Bethany (the great Ashley Rickards) is trapped. She’s about to graduate high school as valedictorian of her class of one, as her controlling mother (Anna Gun) home-schools her and barely lets her leave the house. Mom also screens her phone calls, opens her mail, and will only allow her to go to college if it’s online, while Dad (Diedrich Bader) is too busy downing margaritas with his boy toy (an unrecognizably out of shape Haley Joel Osment) to return her phone calls. The boy she likes just joined the Marines and is about to get deployed, and most days she locks herself in her room, browsing fashion magazines and wishing she could disappear.
Sassy Pants has a slightly ludic atmosphere akin to another tale of teen alienation, Dear Lemon Lima, but it unfolds like a fable in which only Bethany doesn’t feel like a canned caricature. And no matter how wittingly excessive the film is in its depiction of the monstrosity of parents, parental smothering will always seem prosaic when we think of Dogtooth’s masterful exposé of normativity’s artifice. Sassy Pants wants to think of Bethany’s predicament as particularly horrific, but compared to the gravitas of Dogtooth, its visual arguments seem facile (Bethany’s mother acts either too civil or not fantastic enough). And while Dear Lemon Lima really owned its colorful cotton-candy aesthetic, creating the feeling that we were roaming through the teen girl’s world, Sassy Pants isn’t willing to give up realism altogether, and definitely not rapid linearity. It can sometimes feel like the script is smothering the story as much as the mother is smothering the daughter. And it sometimes emblematizes American cinema’s knack for expressing its ideas in the most literal and vulgar fashion as cinematically possible, refusing to devote as much attention to the characters as it does to the narrative events. So the liberation of the geeky young girl is, of course, achieved through her fashion sense, helped by an effeminate gay guy who calls her “girlfriend,” and somatized in the way she becomes progressively more gorgeously put together.
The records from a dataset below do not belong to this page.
Calculated properties

PET-OMat-S (machine-learned potential) gives LaY (space group R-3m, #166) a shear modulus (Hill average) of 20.92 GPa, a Young's modulus (Hill average) of 50.89 GPa, an elastic constant C11 of 62.91 GPa, an elastic constant C12 of 17.81 GPa, an elastic constant C13 of 11.54 GPa and an elastic constant C33 of 61.86 GPa.

GGA-PBEsol predicts that ordered In0.75Al0.25P0.75As0.25 (space group P3m1, #156) (in the Ga3AlP3As lattice) (remark: doubtful) has a mean electronic relative permittivity of 9.849 and a long-wavelength refractive index (mean over directions) of 3.138.

PET-OMat-S (machine-learned potential) predicts that Fe2O5Ti (space group Cmc21, #36) has a volume of 11.8 Å³/atom. Measurements on Fe2O5Ti (C2/c) find a volume of 10.43 Å³/atom (diffraction).

r2SCAN0 predicts that ordered Cd0.25Zn0.75S0.5Se0.5 (space group P3m1, #156) (under uniaxial strain of +2.4% in the [1-100] direction, other dimensions fixed) has a theoretical smallest direct gap of 2.680 eV.

PBE+D3(BJ) gives 3R-MoSe2 (space group R3m, #160) (-0.75% isotropic strain within the (0001) plane) a lattice constant a of 3.259 Å, a lattice constant c of 19.07 Å, a density of 7.210 g/cm³, a mean distance to the nearest neighbour of 2.523 Å, a shortest distance from Se to its first shell of neighbours of 2.523 Å and a longest distance from Se to its first shell of neighbours of 2.524 Å. In the lab, unstrained MoSe2 (3R, R3m) shows a = 3.296 Å. In the lab, unstrained MoSe2 (P63/mmc) shows a density of 6.9 g/cm³.

WC predicts that ordered Cd0.25Zn0.75S0.75Se0.25 (space group Pm, #6) has a hole mass (harmonic mean over directions) of 0.348 m_e.

r²SCAN predicts that HfZr2SiO8 (space group Pmmm) (at 7.5 GPa) has a mean electron effective mass of 0.64 m_e.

There’s a really sweet scene, however, that suggests the film Sassy Pants could have been, one more willing to linger on the affective exchanges between real characters. Bethany has returned home after leaving to be with her father and his boyfriend. She’s now fashionable, pretty, self-confident, and a little freer. Her little brother asks if he can have her eyeliner and she’s caught off guard by the request—just as we’re caught off guard to be witnessing such a vulnerable exchange. She promptly hands him the makeup and tells him how it’s done, and when he shows up all emo-like at school he’s naturally bullied. It’s as if, in an act of kinship, she’s passed on a baton, or in this case a sash.